■ **REQUIREMENT**
List every person mentioned by name in the text on ecclesiastical separation, giving first and last name without titles, in order of first appearance.

■ **PAGE EXCERPT**
June 13, 2010

A Pure Church or a Pure Gospel: Does it Really Matter?

On June 4 I published Kevin Bauder Discussing: Al Mohler’s “Occasional Inconsistency?” Dr. Bauder’s remarks on Al Mohler signing the Manhattan Declaration (MD) reveals a drift toward compromise under the banner of tolerance. A drift very similar to that of another self described biblical separatist who determined signing the MD was merely a “wrong decision based on bad judgment.” In the thread Evangelist Gordon Phillips contributed a comment that I excerpted and added to the main article. He wrote,

I disagree with Dr. Bauder that Dr. Mohler was inconsistent to his own principles in the matter. On the contrary, I believe that Dr. Mohler revealed to us his principles by signing the MD.”
Afterward Brother Gordon developed additional commentary in regard to Kevin Bauder Discussing: Al Mohler’s “Occasional Inconsistency?” With his additional commentary, that serves as a companion article, I am welcoming Evangelist Gordon Phillips, a first time guest contributor.

I recently ran across this statement from Dr. Kevin Bauder,
It has been suggested that we practice ecclesiastical separation because we are concerned about the purity of the church. Strictly speaking, that is not true. We practice ecclesiastical separation because we are concerned about the purity of the gospel. Christian fellowship and unity are created by the gospel, and they cannot exist where the gospel is denied. (Thinking About the Gospel,
Part Five: The Gospel and Christian Fellowship, In the Nick of Time blog, accessed June 7, 2010.)
In reading those words I initially sensed that it may contain an intentional, but very subtle swipe at the work of one of his renowned predecessors at Central Baptist Theological Seminary, Dr. Ernest Pickering. Dr. Pickering’s book, Biblical Separation: The Struggle for a Pure Church, would be considered a primer for this generation on the Biblical principles and historical context that are the foundations of Fundamentalism’s belief and practice of ecclesiastical separation. Now if Dr. Bauder’s words were only that, it would be sad to see but not worth mentioning. There, however, appears to be more to be concerned about in his statement than just what may be a veiled swipe at Dr. Pickering’s work.

Have we and do we as Fundamentalists practice ecclesiastical separation because of concerns for a pure church or a pure Gospel? Does it matter which it is and is there any appreciable difference between the two?

Is it possible this may be a purposeful narrowing of the definition of ecclesiastical separation, which if widely adopted by Fundamentalists would result in a paradigm shift in our practice of and fidelity to the God-given mandates?

■ **DATASET EXTRACT**
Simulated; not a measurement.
{"formula": "Y4In", "space_group": "I4/m", "property": "relaxed structure and formation energy", "method": {"name": "r²SCAN", "program": "dft", "known_error": "On alloys and other crystals with few anions or none in our tests, it missed measured formation enthalpies by 0.05 eV per atom and volumes by 1.5% on average. Its competing phases and elements may have used any of our builds. Put on one zero, their energies agreed within 0.13 meV per atom in nine of ten, but about one magnetic run in fifty ended in another state."}, "notes": ["A learned potential took the relaxation's first steps, and DFT finished it. No distortion of lower symmetry was looked for, except any that an order of spins or orbitals brings, so the crystal may be unstable against one.", "The hull is built from a list of measured and predicted phases of these elements, in the same method. Most of those were relaxed by a learned potential and then loosely by DFT, which in a few left the potential's cell as it was.", "In our tests the cohesive energies of 22 transition metals missed by 0.4 eV per atom on average, and a compound carries its elements' errors in proportion.", "The states at the Fermi level are averaged over about 0.1 eV.", "The formation energy is relative to hcp Y (ferromagnetic in r²SCAN, unlike the real metal; the moments lower that metal by about 40 meV per Y atom) and tetragonal In.", "r²SCAN can give a metal moments that are too large, or that the real one lacks, and can choose the wrong order."], "structure": {"cell": {"a": 7.859, "c": 4.88}, "sites": [["Y", "8h", 0.1999, 0.3901, 0], ["In", "2a", 0, 0, 0]], "relaxed_in": "r²SCAN", "before_relaxation": {"source": "a calculated one from the Alexandria database", "space_group": "I4/m", "cell": {"a": 7.816, "c": 4.825}, "sites": [["Y", "8h", 0.2009, 0.3922, 0], ["In", "2a", 0, 0, 0]]}}, "values": {"formation_energy_eV_per_atom": -0.202, "energy_above_hull_meV_per_atom": 95, "cohesive_energy_eV_per_atom": 3.98, "band_gap_eV": 0.0, "states_at_fermi_level_per_eV_per_atom": 0.74, "unenhanced_sommerfeld_coefficient_mJ_per_K2_per_mol_of_atoms": 1.74, "density_g_per_cm3": 5.18, "volume_Å3_per_atom": 30.14, "magnetic_order": "ferromagnetic", "kind_of_order_is_decided_in_this_method": true, "net_moment_μB_per_formula_unit": 1.86, "dimensions_of_bonding": 3, "is_polar": false, "nearest_neighbours_Å": {"Y–Y": 3.38, "Y–In": 3.45}, "neighbours": {"Y": "9 Y at 3.38 to 3.59 Å and 3 In (1 at 3.45 and 2 at 3.50 Å) [cuboctahedron]", "In": "12 Y (4 at 3.45 and 8 at 3.50 Å) [cuboctahedron]"}, "lowest_mixture_of_other_formulas": [{"formula": "Y2In", "space_group": "P6_3/mmc", "share_of_atoms": 0.6, "formation_energy_eV_per_atom": -0.495, "structure_is_from": "the Materials Project"}, {"formula": "Y", "share_of_atoms": 0.4}], "energy_above_that_mixture_meV_per_atom": 95}, "notes_on_the_results": {"notes": ["Another structure of this formula, one from Alexandria in space group C2/m, lies 23 meV per atom below the crystal. That structure has a formation energy of −0.225 eV per atom and 29.9 Å³ per atom, and is listed with 10 atoms in its primitive cell. On its own mesh of k-points, that structure's gap is zero in r²SCAN."]}, "run_times": {"relaxation_and_ground_state": ["The learned potential PET-MAD, first guess at the structure, which DFT may not use (5 atoms): 16 s on 4 vCPUs (AMD EPYC).", "r²SCAN single point, 10 runs: from 10 s (5 atoms, 320 k-points, light settings) to 77 s (5 atoms, 320 k-points, spin-polarised, light settings) on 4 vCPUs, summing to 5.7 min.", "r²SCAN single point, 4 runs (spin-polarised): from 10 s (10 atoms, 160 k-points, light settings) to 32 s (5 atoms, 768 k-points) on 16 vCPUs, summing to 86 s.", "r²SCAN relaxation, 6 runs (spin-polarised): from 16 s (5 atoms, 256 k-points, 5 steps) to 92 s (20 atoms, 64 k-points, 5 steps) on 16 vCPUs, summing to 4.4 min.", "r²SCAN single point with band energies (5 atoms, 768 k-points, bands at 194 k-points, spin-polarised): 56 s on 16 vCPUs (Intel Xeon).", "Together these used 2.2 vCPU-hours."]}}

■ **TASK RESPONSE**
Kevin Bauder, Al Mohler, Gordon Phillips, Ernest Pickering